JMO but even if it's just he said she said it's enough to keep the suspect from babysitting my children, ever. Better safe than sorry.

My guess would be that mom didn't pursue it because the molester got the heck out of dodge and left town to pursue a new victim when the heat came down.

tiff07
01-01-2012, 10:50 AM
This little girl was 9 years old. She wasn't capable of making judgement calls about people, or decisions about where she should live. She was incapable of protecting herself and she shouldn't have been expected to. It was up to an adult to ensure she was educated about people like MP, it was up to an adult to ensure she lived in a safe stable environment. RIP Aliahna, you are in a lot better place now. There's a different place for people like MP and various 'Uncles' of members of the board here who have been brave enough to share their pain. I only come here, read a blogger who has a site, aside from news, eBay etc on the net, no Facebook, other crime sites or anything. I love WS and wish we had something like this in Australia.
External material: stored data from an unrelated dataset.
Cs2Co2As2O7 (Cm)

The starting structure is that of Cs2Al2As2O7 (Imm2), with Al replaced by Co.

VASP relaxed the atoms and the lattice in PBE+U, with PBE PAW potentials (O, Co, As, Cs_sv), a 520 eV cutoff, Gaussian smearing of 0.05 eV, U = 3.32 eV on Co d and 3×3×3 k-points along the computed cell's own vectors. r2SCAN was run once at that geometry, with no U, from the same starting spins. The spins are collinear and spin–orbit coupling is left out, so no moment has an orbital part. An atom's moment is the part within a sphere round it, so the atoms' moments needn't add up to the cell's. In a test, such moments on V to Ni lay typically 0.2 to 0.4 μB from measured ordered moments. In a test, a search of spin orders like the one below ended with antiparallel spins for three in four known antiferromagnets, and with parallel ones for seven in eight ferromagnets.

Computing times, on virtual CPUs of a shared Intel Xeon server
Method | k-points | Work | Runs | Total CPU time
PBE+U (VASP) | 3×3×3 | 1 cell of 26 atoms, relaxed | 34 | 25 h
r2SCAN (VASP) | 3×3×3 | 1 cell of 26 atoms, fixed geometry | 1 | 78 min
A total includes any relaxation, mostly from another method's geometry, and further runs for band edges, spin states, other properties or references, whose cells and meshes can differ.

The PBE+U formation energy is against the pure elements, each relaxed by the same method but with no U on Co. It includes the fitted corrections of Wang et al. (2021) that the Materials Project uses: −0.687 eV for each O and −1.638 eV for each Co. In a test on known compounds, such values lay typically 0.05 eV per atom from measured enthalpies, and over 0.18 in one case of ten. It doesn't show whether the crystal is stable against other compounds.

The crystal is monoclinic (Cm). Its 26-atom cell in POSCAR format:
Cs2Co2As2O7
1.0
2.8116 5.1287 -4.5617
-2.8116 5.1287 4.5617
8.4693 -5.1287 4.5825
O Co As Cs
14 4 4 4
Direct
0.5701 0.2727 0.3658
0.4929 0.9985 0.4914
0.7339 0.0974 0.1656
0.4003 0.2405 0.1009
0.8604 0.7006 0.1009
0.0931 0.7957 0.3658
0.0682 0.4317 0.1656
0.0701 0.2727 0.8658
0.9929 0.9985 0.9914
0.2339 0.0974 0.6656
0.9003 0.2405 0.6009
0.3604 0.7006 0.6009
0.5931 0.7957 0.8658
0.5682 0.4317 0.6656
0.8052 0.8963 0.0331
0.1367 0.2278 0.0331
0.3052 0.8963 0.5331
0.6367 0.2278 0.5331
0.5061 0.0881 0.1921
0.104 0.686 0.1921
0.0061 0.0881 0.6921
0.604 0.686 0.6921
0.671 0.6533 0.3243
0.1233 0.2809 0.4042
0.171 0.6533 0.8243
0.6233 0.2809 0.9042

Spin moments in μB, in the same order of atoms:
PBE+U: 0.14 0.00 0.14 −0.14 0.14 −0.14 −0.14 −0.14 0.00 −0.14 0.14 −0.14 0.14 0.14 2.93 −2.93 −2.93 2.93 0.01 −0.01 −0.01 0.01 0.00 0.00 0.00 0.00
r2SCAN: 0.16 0.00 0.16 −0.16 0.15 −0.16 −0.16 −0.16 0.00 −0.16 0.15 −0.16 0.16 0.16 2.86 −2.86 −2.86 2.86 0.00 0.00 0.00 0.00 0.00 0.00 0.00 0.00

Net spin moment of the 26-atom cell: PBE+U gives 0.00 μB, r2SCAN gives 0.00 μB
Formation energy: PBE+U gives −1.657 eV/atom
Volume: PBE+U gives 20.32 Å³ per atom

In PBE+U the state given has antiparallel spins that cancel, and a gap at the computed k-points. Its spins started with sizes of 4 μB on Co. The cell was doubled to hold this order. The crystal was first relaxed from a start with parallel spins, and two other patterns of signs were then tried at that geometry. The lower lay 176 meV per atom of Co below the first state, so it was relaxed in its turn and is the one given. The first had parallel spins, with a net moment of 16.00 μB for this cell. An order that wasn't tried may lie lower. The relaxation kept the symmetry of the atoms and their starting spins. Any distortions of under 0.02 Å were then averaged out. The crystal started in the space group Imm2 and ended in Cm. That change may belong to this one state at 0 K, and need not be seen in a sample.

I'm having an increasingly hard time reading any defense of anybody outside of Aliahna in this case, she to me is the only real victim, it's best I give myself a TO from any further comment so I will finish by saying I hope justice is served for Aliahna and that everybody affected by abuse on these boards has my utmost empathy and good wishes.

TexasCharm
01-01-2012, 11:01 AM
I think text messages and photos would be verifiable and not just he said she said.
.

I've thought about this. What if the images were deleted? I know they could retrieve texts, but can they retrieve images?

Seems there had to be a question of some kind in the judge's mind.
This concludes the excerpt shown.